Error in calculation of number of ways to put $20$ identical balls in $4$ labelled boxes if each box contains at most $18$ balls

Question

The number of ways to put $20$ identical balls in $4$ labelled boxes in such a way that each box contains at most $18$ balls is,

$$(a)~~\binom{24}{4}-16~~(b)~~\binom{24}{4}-10~~(c)~~\binom{23}{3}-16~~(d)~~\binom{23}{3}-12~~(e)~~\binom{24}{4}-12$$

My solution:

Answer - Stars bars All balls can go in each box - $4C1\cdot$ Stars bars with $2$ balls and $3$ boxes (Fill $1$ box with $18$ balls leaves $2$ balls and $3$ boxes. AND $4C1$ ways of selecting full box )

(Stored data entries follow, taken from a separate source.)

Computed values

Calculations on a two-dimensional crystal of WMoS$_{2}$Se$_{2}$ (Pm) (1 layer) with DFT-PBE yield an E$_{vac}$ − E$_{VBM}$ of 5.50 eV. Calculations on the (110) surface of zinc-blende GaN (11.3 Å film) with WC yield an E$_{vac}$ − E$_{VBM}$ of 5.78 eV. In the lab, GaN (P63mc) shows an ionisation energy of 7.5 eV (p-type; sum of electron affinity and band gap). With HSE06@PBE, we obtain for a two-dimensional crystal of CdSnCl$_{4}$ an E$_{vac}$ − E$_{VBM}$ of 7.45 eV. Calculations on a two-dimensional crystal of Sb$_{4}$S$_{3}$Te$_{3}$ (Cm) (2 layers) with r²SCAN+D3(BJ)-ATM (remark: doubtful) yield an E$_{vac}$ − E$_{VBM}$ of 5.91 eV. With DFT (LDA), we obtain for Te substituting for S (site 4 of 4) in a sheet of Mo3S4Se2 (1 in 12) (remark: doubtful) an E$_{vac}$ − E$_{VBM}$ of 5.94 eV. Calculations on a neutral $\mathrm{Se_{Ge}}$ center in a sheet of GeSe$_{2}$ (36-atom cell) with PBE+D3(BJ) yield an E$_{vac}$ − E$_{VBM}$ of 4.94 eV. With DFT-HSE06, we obtain for the (10$\bar{1}$0) surface of InAlO$_{3}$ (P6$_{3}$/mmc) (11.3 Å film) an E$_{vac}$ − E$_{VBM}$ of 6.60 eV. With HSE06@PBE, we obtain for the (11$\bar{2}$0) surface of Cd$_{2}$SSe (R3m) (6.3 Å film) an E$_{vac}$ − E$_{VBM}$ of 6.32 eV. Calculations on a two-dimensional crystal of CoCl$_{2}$ (P$\bar{3}$m1) (3 layers) with rev-vdW-DF2 yield an E$_{vac}$ − E$_{VBM}$ of 6.38 eV. Calculations on the (001) surface of rutile-type SiO$_{2}$ (4.0 Å film) with HSE06@PBE yield an E$_{vac}$ − E$_{VBM}$ of 8.31 eV. When SiO2 (amorphous) is measured, the ionisation energy is 9.4 eV. With DFT-r2SCAN, we obtain for the (112̄0) face of Ge₃SSeTe (#156) (9.9-Å-thick slab) an E$_{vac}$ − E$_{VBM}$ of 4.75 eV. With vdW-DF2, we obtain for the (100) surface of Sc5GaN6 (C2/m) (13.5 Å film) an E$_{vac}$ − E$_{VBM}$ of 3.64 eV. With DFT-PBEsol, we obtain for a slab cut parallel to the (110) plane of InAs (about 9 Å thick, with N for the outermost As) an E$_{vac}$ − E$_{VBM}$ of 4.84 eV. With DFT-PBE, we obtain for a slab cut parallel to the (111) plane of CaCl$_{2}$ (about 8 Å thick) an E$_{vac}$ − E$_{VBM}$ of 7.52 eV. Calculations on the (11-20) surface of In2PAs (P3m1) (8.4 Å film) with DFT-PBEsol yield an E$_{vac}$ − E$_{VBM}$ of 5.25 eV. Calculations on the (001) surface of Ge (Cmcm) (6.6 Å film, hydrogen-capped) with HSE06@PBE yield an E$_{vac}$ − E$_{VBM}$ of 4.64 eV.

compound & case & functional & remark & result \\
\hline
interstitial H near the interface of HfO2 on In-terminated InP(001) & 0.1 Å into the amorphous HfO2 from interface 2, the lower cation-terminated (001) face of InP against HfO2, bonded to 1 O at charge +1, bonded to 1 O at charge -1 & HSE06 & one site in one model; one charge is only metastable; includes a wider rearrangement of the stack; the H stays a proton, with its electrons on the stack's own atoms; this method missed its lab check & (+1/-1) charge transition level above the VBM of InP 1.47 eV; thermodynamic transition level (+1/-1), energy below the conduction band edge of InP -0.15 eV; trap energy E$_T$ − E$_V$ for the +1/-1 transition, with respect to the a-HfO$_2$ valence band 3.01 eV; E$_C$ − E$_t$ (+1/-1, a-HfO$_2$) 2.54 eV \\
near-interface indium dangling bond (backed by two phosphorus atoms and one oxygen atom) in a stack of Al$_2$O$_3$ on indium-terminated InP(001) & 0.4 Å below interface 1 on the InP side, top Al$_2$O$_3$/cation-terminated InP(001) interface & r2SCAN & one site in one model; one charge is only metastable; the same calculation in HSE06 failed its lab check on Si and SiC & (0/-1) charge transition level above the VBM of InP 1.17 eV \\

Calculated properties

compound	functional	shortest nearest-neighbour distance across the interface [Å]	interface dipole barrier [eV]
Fm-3m Au(100) on Fm-3m SnTe(100), fit 4	r²SCAN+rVV10	2.68	0.819
film of CrB (010) on CuGaO<sub>2</sub> (01-12)	r²SCAN+rVV10	1.97	-0.0341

fluorite-type strontium chloride [Fm3̄m], -0.8% uniaxial strain along [110] by PBEsol+D3(BJ) (remark: without LO-TO splitting) -> highest zone-center phonon 193 cm-1
SrMgPO₄F [C2/c] by GGA-PBEsol -> formation energy -3.03 eV/atom
MgAg₂SnS₄ [P4̄2m] by PET-OMat-S (machine-learned potential) -> formation energy -0.54 eV/atom
ordered Mg₀.₅Zn₀.₅Pd [Cmmm] by GGA-PBEsol -> resistivity at 300 K 4.2 μΩ cm
La₂ZrScGe₂ [Immm] by PET-OMat-S (machine-learned potential) -> lowest optical phonon at the zone centre (negative if imaginary) 69.62 cm⁻¹
Mg3ZnO4 [Pmmm], at 8 GPa by r²SCAN -> lattice constant a 2.943 Å, lattice constant b 4.156 Å, lattice constant c 5.880 Å, density 4.670 g/cm³, mean distance to the nearest neighbour 2.069 Å, shortest distance from Mg to its first shell of neighbours 2.052 Å
Al₂BP₃ [I4̄m2], +4.5% shear strain between [001] and [110] by HSE -> calculated band gap 1.54 eV
NaAlSnTe2Se2 [C2] by PET-OMat-S (machine-learned potential) -> formation energy -0.60 eV/atom
ordered Ga₀.₄Al₀.₂In₀.₄N [R3m] by HSE -> calculated band gap 1.50 eV
Al₂B₃N₄As [Imm2] by PET-OMAD-S (machine-learned potential) -> formation energy -0.72 eV/atom
manganese disilicide [I4/mcm] by r²SCAN -> calculated band gap 0.00 eV
KTl₂AlF₆ [Fm3̄m] by GGA-PBEsol -> hole mass (harmonic mean over directions) 1.114 m_e
ordered W₀.₅Mo₀.₅S₂ [P6̄m2] by PET-OMAD-S+D3(BJ) (machine-learned potential) -> volume 16.4 Å³/atom
Sr2AgMg [Amm2], on the lattice of Sr2AgZn by GGA-PBEsol -> electron-phonon coupling constant λ 0.214, electrons' mean free path at 300 K 10.97 nm
Cu₂HgBr₂ClI [P1] by GFN1-xTB (tight binding) -> transverse speed of sound in a polycrystal 1.271 km/s, elastic Debye temperature 137.2 K
Cs₂NaZnF₆ [Fm3̄m] by rMS-RPBEl -> formation energy -2.22 eV/atom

Calculated properties

WC run on L12 Rh3Ti finished: calculated band gap = 0.0 eV; vs experiment: band gap 0 eV (a metal, no gap)
PET-OMAD-S (machine-learned potential) run on Ga5AlN5P (space group P3m1), +3% biaxial strain in the (0001) plane finished: cell volume per atom = 13 A^3/atom
DFT-r2SCAN run on monoclinic VTiO4 (space group P21/c), +1.5% biaxial strain in (001), no Poisson relaxation finished: magnetic moment per atom = 0.2 Bohr magnetons per atom
DFT-PBE run on orthorhombic VTaO4 (space group Cmmm) finished: density of electronic states g(E) within roughly 0.2 eV on either side of the Fermi level = 0.508 states/eV per atom, spin polarization P close to the Fermi level = 95.05 %
DFT-r2SCAN run on trigonal Zn6SSe2Te3 (space group P3m1) finished: mh* (harmonic average over directions) = 0.301 m₀
PET-OMat-S (machine-learned potential) run on trigonal tellurium, uniaxial strain ε = -1.6% along [11-20] (remark: doubtful: it relaxed to a cell whose proportions differ from the given one's by over 8%) finished: E_strained − E_unstrained = 0.324 meV atom⁻¹, axial stress under uniaxial loading (tensile positive) = -0.158 GPa
DFT-PBE run on tetragonal PbTiO3 (space group P4mm), -2.25% uniaxial strain along [001] (remark: without LO-TO splitting) finished: highest Γ-point phonon frequency = 740 1/cm; vs experiment: unstrained PbTiO3 (tetragonal, P4mm): highest zone-centre phonon 794 cm⁻¹ (single crystal, A1(LO3) mode, Raman)
DFT-PBEsol run on diamond (carbon), uniaxial strain ε = +1.5% along [001] finished: calculated minimum direct energy gap = 5.403 eV; vs experiment: unstrained C (diamond, Fd-3m): smallest direct gap 7.3 eV
DFT-PBE run on orthorhombic ordered Hf0.5Ti0.5Si (space group Pmmm) finished: a = 3.771 Å, unit-cell edge length b = 3.858 Å, c = 4.433 Å, ρ = 7.275 g/cc, average nearest-neighbor distance ⟨dNN⟩ = 2.697 Å
PET-OMAD-S (machine-learned potential) run on monoclinic ordered Ta0.25Nb0.75P (space group C2), uniaxial strain ε = -2% along [100] finished: cell volume per atom = 15 A^3/atom
DFT-PBE run on rhombohedral Li2SbNbO6 (space group R-3) (remark: without LO-TO splitting) finished: highest Γ-point phonon frequency = 796 1/cm
DFT-PBE run on Pb2Sn3C5 (space group C2) finished: calculated band gap = 0.0 eV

$$\begin{align} &= (23 C 3) - (4 C 1) \cdot ( 4 C 2)\\ &= (23 C 3) - 4 \cdot 6\\ &= (23 C 3) - 24 \end{align}$$ Where did I go wrong?

Answer 1

Okay so using we know that the number of ways without restrictions is simply $$\binom{n+r-1}{r-1}$$ And using $n=20,r=4$ we get $$\binom{23}{3}$$Now if we put $19$ balls in any one box then we have $\binom{4}1$ ways of selecting the one box and then we also have to select the next box to hold the last ball which can be done in $3$ ways each time, so we get for the case of $19$ balls in one box, $12$ ways that should not be included.
Also for the case of $20$ balls in one box, we get $4$ ways of doing that, so you get in total $16$ cases to be subtracted from the original answer, which leaves us with option c) $$\binom{23} 3 -16$$

Answer 2

We need the coefficient of $t^{20}$ in the expansion $(1+t+\cdots +t^{18})^4$. We have \begin{align*} (1+t+\cdots +t^{18})^4 &= \left(\dfrac{1-t^{19}}{1-t}\right)^4 \\ &= (1-t^{19})^4(1-t)^{-4} \\ &= (1-4t^{19} + \cdots )\sum_{n=0}^\infty \binom{n+3}{n}t^n \end{align*} and hence equals $\binom{23}{20} - 4\binom{4}{1} = \binom{23}{3} - 16$.